A team led by Tristram West uses satellite remote sensing, computational resources and high-resolution national inventory datasets to pinpoint agricultural-based carbon emissions nationwide.

The method, outlined in the journal Ecological Applications (http://www.esajournals.org/doi/full/10.1890/08-2352.1), provides a link between ground-based estimates and atmospheric measurements for any given agricultural point in the nation.

"This is a significant step toward compiling datasets and establishing a method useful for carbon accounting purposes," said West, a member of ORNL's Environmental Sciences Division.

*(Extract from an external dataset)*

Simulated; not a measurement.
{"material": "Pm-3m ScAl₃(100) on P4₂/nmc HfO₂(001)", "family": "metals on semiconductors and insulators", "design": {"substrate": "HfO2 P4_2/nmc", "film": "ScAl3", "fit": 1}, "method": "One abrupt interface between two stoichiometric slabs in vacuum, at 0 K, with the film strained to the substrate. Indices are on the axes of each space group's standard setting. Each crystal was relaxed beforehand in r²SCAN+rVV10 in VASP. The learned potential PET-MAD ranked its faces and endings, and with D3 chose the arrangement, and but for magnetic metals and some other magnets set the film's thinning and inner displacements and each slab's far face, which DFT holds as they are. r²SCAN+rVV10 in our DFT code (PAW, 480 eV, dipole correction) relaxed up to 6 Å on each side of the interface, and the same atoms of each slab alone, for up to three pairs of endings. The values are those of the pair with the highest work of separation less the cost of its two cuts, which is the potential's less what the bare slabs gain in DFT. Band edges are those of the unstrained bulk crystals in HSE06, plus any spin–orbit shift from r²SCAN in VASP, lined up by the atoms' potentials in each slab's middle, and followed to the interface along any field there.", "check_against_measurements": {"summary": "The barriers were compared with published measurements on 249 pairs, whatever face was measured and with a pair's two barriers related by its measured gap, and were 0.45 eV off for electrons and 0.53 for holes (root mean square), with the largest misses on wide gaps. Their differences between two substrates under one metal beat predicting none, though for electrons only narrowly without the gaps of over 5 eV, but those between two metals on one substrate didn't: they were 0.44 eV off against 0.38, though 70% of those measured at 0.2 eV or more had the right sign. The works were compared with those of 62 pairs, mostly from liquid drops on ceramics or glass and then raised by 28% (the median by which the solid metals' calculated surface energies exceed their liquids' measured surface tensions), and were 0.76 J/m² too high on average, most of all on nitrides, SiC and diamond, and their differences were worse than predicting none (1.04 against 0.54 J/m²). The dipole is unchecked. Where two metals' barriers were calculated to differ by 0.65 eV or more, the measured difference was typically a third of that, so a ranking of metals is the calculation's, and may not hold in real contacts. The 25 electron barriers that were calculated at 0.6 eV or less, with 1.5 eV or more for holes, were 0.5 eV too low on average. About a fifth of the library was added after this comparison: most of its magnets, ordered alloys and semimetals, every crystal of over 24 atoms, and those with Pr, Nd or a noble gas. Eleven electron barriers with those metals, seven of them Cr's, were then 0.77 eV off, or 0.43 without Cr on BN, which was 2.2 eV too low. Three more were stopped unfinished.", "properties": {"electron barrier": {"bar": "missed, with an error in a change of substrate of 0.63 eV, against a bar of 0.40 and 1.31 for predicting no change", "least_change_taken_as_resolved": "0.65 eV"}, "hole barrier": {"bar": "missed, with an error in a change of substrate of 0.80 eV, against a bar of 0.40 and 1.71 for predicting no change", "least_change_taken_as_resolved": "0.8 eV"}}, "failed": {"a barrier's change between two metals on one substrate": "an error of 0.44 eV, against a bar of 0.40 and 0.38 for predicting no change", "work of separation": "an error in a change of 1.04 J/m², against a bar of 0.45 and 0.54 for predicting no change"}}, "known_limit": "Against measurements of liquid metals on crystals with a gap, this method's works of separation did worse than predicting no change. They are those of ideal, clean faces, and can be many times the measured ones, above all on diamond, SiC and nitrides.", "warnings": ["Nothing tests how far the two crystals would react in time, or whether this interface could be grown. Other faces, endings or oxygen contents can give very different values."], "substrate": {"formula": "HfO2", "space_group": "P4_2/nmc", "lattice_lengths_A": [3.564, 3.564, 5.152], "face": "(001)", "cells_in_the_ending": 1, "outer_planes_before_relaxing": "O, Hf at 1.0 Å, O at 2.1 Å, O at 2.6 Å", "on_the_relaxed_bare_face": "each element's outermost atom lies at a depth of 0.0 Å for O and 0.9 Å for Hf", "hse06_gap_eV": 6.3, "r2scan_rvv10_gap_without_spin_orbit_coupling_eV": 5.16, "spin_orbit_coupling_included": true, "bare_ionisation_energy_eV": 9.08, "bare_electron_affinity_eV": 2.77}, "film": {"formula": "ScAl3", "space_group": "Pm-3m", "lattice_lengths_A": [4.079, 4.079, 4.079], "face": "(100)", "cells_in_the_ending": 1, "outer_planes_before_relaxing": "Al₂, ScAl at 2.0 Å", "on_the_relaxed_bare_face": "each element's outermost atom lies at a depth of 0.0 Å for Al and 2.1 Å for Sc", "note": "The lattice lengths are the unstrained crystal's, and the bare levels the strained film's.", "bare_work_function_eV": 4.31}, "fit": "4 cells of ScAl₃(100) on 5 of HfO₂(001), with [001] along [120], in 63.5 Å² and 153 atoms; the film is strained by −2.3% and −2.3% in the plane and +1.6% along its normal", "values": {"electron_barrier_eV": 1.4, "hole_barrier_eV": 4.91, "work_of_separation_J_per_m2": 1.41, "shortest_distance_across_A": 1.81, "interface_dipole_eV": 0.14}, "standard_errors": {"work_of_separation_J_per_m2": 0.03, "electron_barrier_eV": 0.14, "hole_barrier_eV": 0.14, "interface_dipole_eV": 0.21, "shortest_distance_across_A": 0.11}, "definitions": {"electron_barrier_eV": "The substrate's conduction edge less the Fermi level.", "hole_barrier_eV": "The Fermi level less the substrate's valence edge.", "work_of_separation_J_per_m2": "The energy to part the interface into two relaxed slabs, with the film still strained.", "shortest_distance_across_A": "The shortest distance between an atom of the substrate and one of the film.", "interface_dipole_eV": "How far joining raises the film's levels against the substrate's, from where a common vacuum level puts them.", "standard_errors": "Rough allowances for tied endings, a field in a slab, charge in r²SCAN's bands or a semimetal's gap on the k-mesh. They aren't statistical, and leave out the method's own error."}, "search": ["the learned potential PET-MAD, with D3's dispersion, relaxed 32 placings of 2 pairs of endings, and has a work of separation of 1.50 J/m² for this one", "HfO₂ ends, before relaxing and in one cell of its face, in O, Hf at 1.0 Å, O at 2.1 Å, O at 2.6 Å", "ScAl₃ ends, before relaxing and in one cell of its face, in Al₂, ScAl at 2.0 Å"], "other_endings": ["in the same DFT with ScAl₃ ending in ScAl, Al₂ at 2.0 Å, which ranks 0.03 J/m² behind: electron barrier 1.12 eV, hole barrier 5.18 eV, dipole −0.28 eV and work of separation 1.35 J/m², with a bare work function of 3.61 eV for ScAl₃ and Sc–O nearest across (its joined cell's furthest atom, of O, moved 1.74 Å; less sure, for a rearranged joined cell and the start of a reaction or of mixing)", "another pair of endings ties with the first, in this ranking or in the potential's alone, so its values could have come first"], "bonding": "shortest distance across 1.81 Å (Al–O, the film's atom first); contacts within 1.17 times their covalent radii and 0.7 Å of both atoms' shortest: Al–O 7.9 per nm² at 1.81–1.89 Å, Al–Hf 6.3 per nm² at 2.90–3.14 Å", "structure": {"cell_A": [[3.564, 7.128, 0.0], [-7.128, 3.564, 0.0], [0.0, 0.0, 43.2]], "symbols": "O Hf O O Hf O O Hf O O Hf O O Hf O O Hf O O Hf O O Hf O O Hf O O Hf O O Hf O O Hf O O Hf O O Hf O O Hf O O Hf O O Hf O O Hf O O Hf O O Hf O O Hf O O Hf O O Hf O O Hf O O Hf O O Hf O O Hf O O Hf O O Hf O O Hf O O Hf O O Hf O O Hf O O Hf O O Hf O Sc Al Al Al Sc Al Al Al Sc Al Al Al Sc Al Al Al Sc Al Al Al Sc Al Al Al Sc Al Al Al Sc Al Al Al Sc Al Al Al Sc Al Al Al Sc Al Al Al Sc Al Al Al", "substrate_atoms": 105, "positions_from_the_learned_potential_A": [[-1.81, 3.57, 6.77], [-1.8, 5.35, 7.72], [-3.59, 5.36, 8.65], [-1.8, 3.57, 9.38], [-3.59, 3.56, 10.36], [-3.57, 5.35, 11.35], [-1.78, 3.56, 11.95], [-1.78, 5.35, 12.97], [-3.56, 5.35, 14.0], [-1.78, 3.56, 14.5], [-3.56, 3.56, 15.54], [-3.56, 5.35, 16.58], [-1.78, 3.56, 17.08], [-1.78, 5.35, 18.12], [-3.57, 5.36, 19.19], [-1.77, 3.58, 19.68], [-3.54, 3.55, 20.69], [-3.43, 5.4, 21.75], [-1.57, 3.59, 22.28], [-1.7, 5.4, 23.11], [-3.35, 5.2, 24.29], [-1.81, 7.14, 6.77], [-1.8, 8.92, 7.72], [-3.59, 8.92, 8.65], [-1.8, 7.14, 9.38], [-3.59, 7.13, 10.36], [-3.57, 8.91, 11.35], [-1.78, 7.13, 11.95], [-1.78, 8.91, 12.97], [-3.56, 8.91, 14.0], [-1.78, 7.13, 14.5], [-3.56, 7.13, 15.54], [-3.56, 8.91, 16.58], [-1.78, 7.13, 17.08], [-1.78, 8.91, 18.12], [-3.56, 8.92, 19.21], [-1.79, 7.15, 19.76], [-3.61, 7.18, 20.67], [-3.4, 8.91, 21.82], [-1.47, 7.25, 22.46], [-1.82, 8.94, 23.51], [-3.7, 8.1, 24.23], [-5.37, 3.57, 6.77], [-5.37, 5.35, 7.72], [-0.02, 1.79, 8.65], [-5.37, 3.57, 9.38], [3.54, 7.13, 10.36], [-0.0, 1.78, 11.35], [-5.34, 3.56, 11.95], [-5.35, 5.35, 12.97], [0.0, 1.78, 14.0], [-5.35, 3.56, 14.5], [0.0, 0.0, 15.54], [0.0, 1.78, 16.58], [-5.35, 3.56, 17.08], [-5.35, 5.35, 18.12], [0.01, 1.8, 19.2], [-5.33, 3.56, 19.73], [-3.56, 10.65, 20.69], [0.17, 1.71, 21.76], [-5.1, 3.52, 22.43], [-5.2, 5.33, 23.28], [0.17, 2.44, 24.21], [1.76, 3.57, 6.77], [1.76, 5.35, 7.72], [-0.02, 5.36, 8.65], [1.76, 3.57, 9.38], [-0.02, 3.56, 10.36], [-0.0, 5.35, 11.35], [-5.34, 7.13, 11.95], [1.78, 5.35, 12.97], [-0.0, 5.35, 14.0], [1.78, 3.56, 14.5], [0.0, 3.56, 15.54], [-0.0, 5.35, 16.58], [1.78, 3.56, 17.08], [1.78, 5.35, 18.12], [-0.0, 5.37, 19.19], [1.78, 3.6, 19.66], [0.01, 3.54, 20.68], [0.13, 5.37, 21.74], [-5.28, 7.12, 22.26], [1.76, 5.32, 23.3], [-0.08, 5.39, 24.34], [1.76, 7.14, 6.77], [-1.8, 1.79, 7.72], [-0.02, 8.92, 8.65], [1.76, 7.14, 9.38], [-0.02, 7.13, 10.36], [-0.0, 8.91, 11.35], [1.78, 7.13, 11.95], [-1.78, 1.78, 12.97], [-3.56, 1.78, 14.0], [1.78, 7.13, 14.5], [0.0, 7.13, 15.54], [-3.56, 1.78, 16.58], [1.78, 7.13, 17.08], [-1.78, 1.78, 18.12], [-3.57, 1.79, 19.18], [1.8, 7.13, 19.71], [0.01, 7.17, 20.68], [-3.18, 1.79, 21.67], [2.0, 7.07, 22.38], [-1.59, 1.77, 23.2], [-3.28, 2.03, 24.27], [-5.09, 5.71, 36.42], [-2.42, 6.6, 36.43], [-4.2, 7.49, 34.37], [-3.31, 4.82, 34.37], [-5.09, 5.7, 32.29], [-2.41, 6.59, 32.28], [-4.2, 7.46, 30.22], [-3.31, 4.8, 30.19], [-5.11, 5.73, 28.09], [-2.43, 6.58, 28.16], [-4.14, 7.74, 26.02], [-3.32, 4.9, 26.09], [-3.31, 9.27, 36.42], [-4.2, 3.03, 36.43], [-5.98, 3.92, 34.37], [-1.52, 8.38, 34.37], [-3.31, 9.26, 32.29], [-4.2, 3.03, 32.28], [-5.99, 3.95, 30.22], [-1.51, 8.39, 30.25], [-3.33, 9.27, 28.29], [-4.23, 3.03, 28.13], [-5.9, 3.68, 26.01], [-1.55, 8.28, 26.35], [-1.53, 3.92, 36.42], [1.15, 4.82, 36.43], [-0.64, 5.71, 34.37], [0.26, 3.03, 34.37], [-1.53, 3.92, 32.29], [1.15, 4.81, 32.28], [-0.65, 5.68, 30.2], [0.26, 3.04, 30.19], [-1.52, 3.9, 28.05], [1.16, 4.83, 28.07], [-0.48, 5.75, 26.11], [0.18, 2.82, 25.99], [0.25, 7.49, 36.42], [-0.64, 1.25, 36.43], [-2.42, 2.14, 34.37], [2.04, 6.6, 34.37], [0.26, 7.48, 32.29], [-0.63, 1.25, 32.28], [-2.4, 2.16, 30.21], [2.03, 6.58, 30.26], [0.28, 7.48, 28.25], [-0.62, 1.23, 28.14], [-2.66, 2.09, 26.04], [2.13, 6.77, 26.1]], "relaxed_positions_A": [[-1.81, 3.57, 6.77], [-1.8, 5.35, 7.72], [-3.59, 5.36, 8.65], [-1.8, 3.57, 9.38], [-3.59, 3.56, 10.36], [-3.57, 5.35, 11.35], [-1.78, 3.56, 11.95], [-1.78, 5.35, 12.97], [-3.56, 5.35, 14.0], [-1.78, 3.56, 14.5], [-3.56, 3.56, 15.54], [-3.56, 5.35, 16.58], [-1.78, 3.56, 17.08], [-1.78, 5.35, 18.12], [-3.57, 5.36, 19.14], [-1.76, 3.58, 19.67], [-3.53, 3.56, 20.72], [-3.45, 5.39, 21.71], [-1.65, 3.58, 22.27], [-1.73, 5.4, 23.13], [-3.41, 5.14, 24.23], [-1.81, 7.14, 6.77], [-1.8, 8.92, 7.72], [-3.59, 8.92, 8.65], [-1.8, 7.14, 9.38], [-3.59, 7.13, 10.36], [-3.57, 8.91, 11.35], [-1.78, 7.13, 11.95], [-1.78, 8.91, 12.97], [-3.56, 8.91, 14.0], [-1.78, 7.13, 14.5], [-3.56, 7.13, 15.54], [-3.56, 8.91, 16.58], [-1.78, 7.13, 17.08], [-1.78, 8.91, 18.12], [-3.56, 8.92, 19.16], [-1.79, 7.15, 19.72], [-3.6, 7.17, 20.7], [-3.48, 8.92, 21.76], [-1.56, 7.23, 22.36], [-1.77, 8.94, 23.48], [-3.63, 8.11, 24.16], [-5.37, 3.57, 6.77], [-5.37, 5.35, 7.72], [-0.02, 1.79, 8.65], [-5.37, 3.57, 9.38], [3.54, 7.13, 10.36], [-0.0, 1.78, 11.35], [-5.34, 3.56, 11.95], [-5.35, 5.35, 12.97], [0.0, 1.78, 14.0], [-5.35, 3.56, 14.5], [0.0, 0.0, 15.54], [0.0, 1.78, 16.58], [-5.35, 3.56, 17.08], [-5.35, 5.35, 18.12], [0.01, 1.8, 19.15], [-5.33, 3.55, 19.71], [-3.55, 10.64, 20.7], [0.08, 1.71, 21.73], [-5.18, 3.53, 22.35], [-5.26, 5.29, 23.33], [0.09, 2.44, 24.17], [1.76, 3.57, 6.77], [1.76, 5.35, 7.72], [-0.02, 5.36, 8.65], [1.76, 3.57, 9.38], [-0.02, 3.56, 10.36], [-0.0, 5.35, 11.35], [-5.34, 7.13, 11.95], [1.78, 5.35, 12.97], [0.0, 5.35, 14.0], [1.78, 3.56, 14.5], [0.0, 3.56, 15.54], [0.0, 5.35, 16.58], [1.78, 3.56, 17.08], [1.78, 5.35, 18.12], [0.0, 5.38, 19.13], [1.78, 3.6, 19.67], [0.01, 3.53, 20.73], [0.07, 5.35, 21.69], [-5.32, 7.08, 22.27], [1.78, 5.3, 23.31], [-0.08, 5.36, 24.28], [1.76, 7.14, 6.77], [-1.8, 1.79, 7.72], [-0.02, 8.92, 8.65], [1.76, 7.14, 9.38], [-0.02, 7.13, 10.36], [-0.0, 8.91, 11.35], [1.78, 7.13, 11.95], [-1.78, 1.78, 12.97], [-3.56, 1.78, 14.0], [1.78, 7.13, 14.5], [0.0, 7.13, 15.54], [-3.56, 1.78, 16.58], [1.78, 7.13, 17.08], [-1.78, 1.78, 18.12], [-3.56, 1.78, 19.14], [1.81, 7.13, 19.69], [0.0, 7.16, 20.7], [-3.3, 1.79, 21.67], [1.88, 7.07, 22.36], [-1.64, 1.75, 23.22], [-3.34, 2.06, 24.26], [-5.11, 5.71, 36.39], [-2.44, 6.6, 36.4], [-4.22, 7.49, 34.35], [-3.33, 4.82, 34.35], [-5.11, 5.7, 32.26], [-2.43, 6.6, 32.25], [-4.21, 7.46, 30.19], [-3.34, 4.79, 30.16], [-5.12, 5.72, 28.01], [-2.44, 6.59, 28.15], [-4.23, 7.76, 25.9], [-3.31, 4.93, 26.03], [-3.33, 9.27, 36.39], [-4.22, 3.04, 36.4], [-6.0, 3.93, 34.35], [-1.54, 8.38, 34.35], [-3.33, 9.27, 32.26], [-4.22, 3.03, 32.25], [-6.01, 3.94, 30.19], [-1.54, 8.38, 30.23], [-3.34, 9.27, 28.21], [-4.24, 3.02, 28.07], [-5.93, 3.65, 25.93], [-1.59, 8.19, 26.27], [-1.55, 3.93, 36.39], [1.13, 4.82, 36.4], [-0.65, 5.71, 34.35], [0.24, 3.04, 34.35], [-1.54, 3.92, 32.26], [1.13, 4.81, 32.25], [-0.66, 5.69, 30.19], [0.24, 3.05, 30.15], [-1.53, 3.91, 27.98], [1.14, 4.84, 28.03], [-0.5, 5.76, 26.03], [0.2, 2.9, 25.91], [0.23, 7.49, 36.39], [-0.66, 1.26, 36.4], [-2.44, 2.15, 34.35], [2.02, 6.6, 34.35], [0.24, 7.49, 32.26], [-0.65, 1.25, 32.25], [-2.41, 2.15, 30.18], [2.02, 6.59, 30.23], [0.26, 7.47, 28.22], [-0.63, 1.23, 28.05], [-2.66, 2.05, 26.02], [2.1, 6.76, 26.04]], "largest_force_eV_per_A": 0.036}, "run_times": ["structure search with the learned potential PET-MAD and D3 (153 atoms): 325 s on 16 vCPUs (AMD EPYC).", "r²SCAN+rVV10 potentials and edges of a bulk crystal in our DFT code (6 atoms): 4 s on 16 vCPUs (AMD EPYC).", "HSE06 band edges of a bulk crystal in our DFT code (6 atoms): 7 s on 16 vCPUs (AMD EPYC).", "r²SCAN+rVV10 relaxation of a slab in our DFT code, 5 runs (48 to 153 atoms): 26 to 532 s each on 16 vCPUs (AMD EPYC, Intel Xeon).", "r²SCAN+rVV10 single point of a slab in our DFT code, 5 runs (48 to 153 atoms): 14 to 271 s each on 16 vCPUs (AMD EPYC)."]}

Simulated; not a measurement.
{"formula": "K2SrGeCl6", "space_group": "R3", "property": "electric field gradients and quadrupole couplings", "method": {"name": "r²SCAN+rVV10", "program": "dft", "known_error": "In our tests on 74 crystals, 83 quadrupole couplings of various elements lay typically 10% from the measured ones, and within 25% four times in five, though small ones can be far off."}, "notes": ["The gradients are for atoms at rest. Vzz is the tensor's principal value of largest size. A coupling is the size of eQVzz/h, for the isotope's tabulated quadrupole moment Q (Stone, IAEA, INDC(NDS)-0833, 2021). A site's number counts its element's sites in the structure's order.", "The remaining notes are on the crystal's structure and ground state.", "The gap of a halide in r²SCAN+rVV10 is typically 25 to 35% too narrow, by our tests."], "values": {"sites": {"K1": {"Vzz_1e21_V_per_m2": 1.34, "asymmetry": 0.0, "isotope": "39K", "quadrupole_coupling_size_MHz": 1.96, "highest_NQR_line_MHz": 0.979}, "K2": {"Vzz_1e21_V_per_m2": 1.02, "asymmetry": 0.0, "isotope": "39K", "quadrupole_coupling_size_MHz": 1.48, "highest_NQR_line_MHz": 0.742}, "Sr": {"Vzz_1e21_V_per_m2": 1.31, "asymmetry": 0.0, "isotope": "87Sr", "quadrupole_coupling_size_MHz": 9.66, "highest_NQR_line_MHz": 1.61}, "Ge": {"Vzz_1e21_V_per_m2": 0.21, "asymmetry": 0.0, "isotope": "73Ge", "quadrupole_coupling_size_MHz": 0.999, "highest_NQR_line_MHz": 0.166}, "Cl1": {"Vzz_1e21_V_per_m2": 6.58, "asymmetry": 0.04, "Vzz_axis": "towards a neighbouring Ge", "isotope": "35Cl", "quadrupole_coupling_size_MHz": 13.0, "highest_NQR_line_MHz": 6.5}, "Cl2": {"Vzz_1e21_V_per_m2": 7.23, "asymmetry": 0.02, "Vzz_axis": "towards a neighbouring Ge", "isotope": "35Cl", "quadrupole_coupling_size_MHz": 14.3, "highest_NQR_line_MHz": 7.14}}}, "structure": {"cell": {"a": 7.511, "c": 18.369}, "sites": [["K", "3a", 0, 0, 0], ["K", "3a", 0, 0, 0.4995], ["Sr", "3a", 0, 0, 0.2235], ["Ge", "3a", 0, 0, 0.7206], ["Cl", "9b", 0.0688, 0.3362, 0.795], ["Cl", "9b", 0.0828, 0.72, 0.3004]], "relaxed_in": "r²SCAN+rVV10", "starting_structure": "a calculated one from the Alexandria database"}, "ground_state": {"method": "r²SCAN+rVV10", "program": "dft", "energy_above_hull_meV_per_atom": 76, "magnetic_order": "none"}, "notes_on_the_results": {"notes": ["By Löwdin's projections, Cl1's p orbital along the axis of Vzz holds 1.75 electrons, and the two across it 1.91 each on average; Cl2's p orbital along the axis of Vzz holds 1.74 electrons, and the two across it 1.91 each on average. These counts move charge from anions to cations, so they compare only between sites with like neighbours, and to about 0.03 electron. In our tests an imbalance of under 0.2 electron followed the gradient poorly."]}, "run_times": {"this_property": ["r²SCAN+rVV10 single point with electric field gradients (10 atoms, 5×5×5 k-mesh): 45 s on 4 vCPUs (Intel Xeon).", "r²SCAN+rVV10 single point (10 atoms, 5×5×5 k-mesh): 37 s on 4 vCPUs (Intel Xeon).", "Together these used 5.5 vCPU-minutes."]}}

"Until now, we have done project-level reporting and national-level reporting as two independent exercises," West said. "The first was for carbon credits while the second was for international reporting to the United Nations."

West noted that, with the current system, emissions from economic sectors are reported nationally as required under the U.N. Framework Convention on Climate Change. Project-level emissions are monitored on a case-by-case basis under independent projects or regional programs.

Doing both - project- and national-level reporting - in a consistent manner will become increasingly important as the U.S. and other countries move forward with climate agreements and legislation to reduce carbon dioxide emissions, according to West.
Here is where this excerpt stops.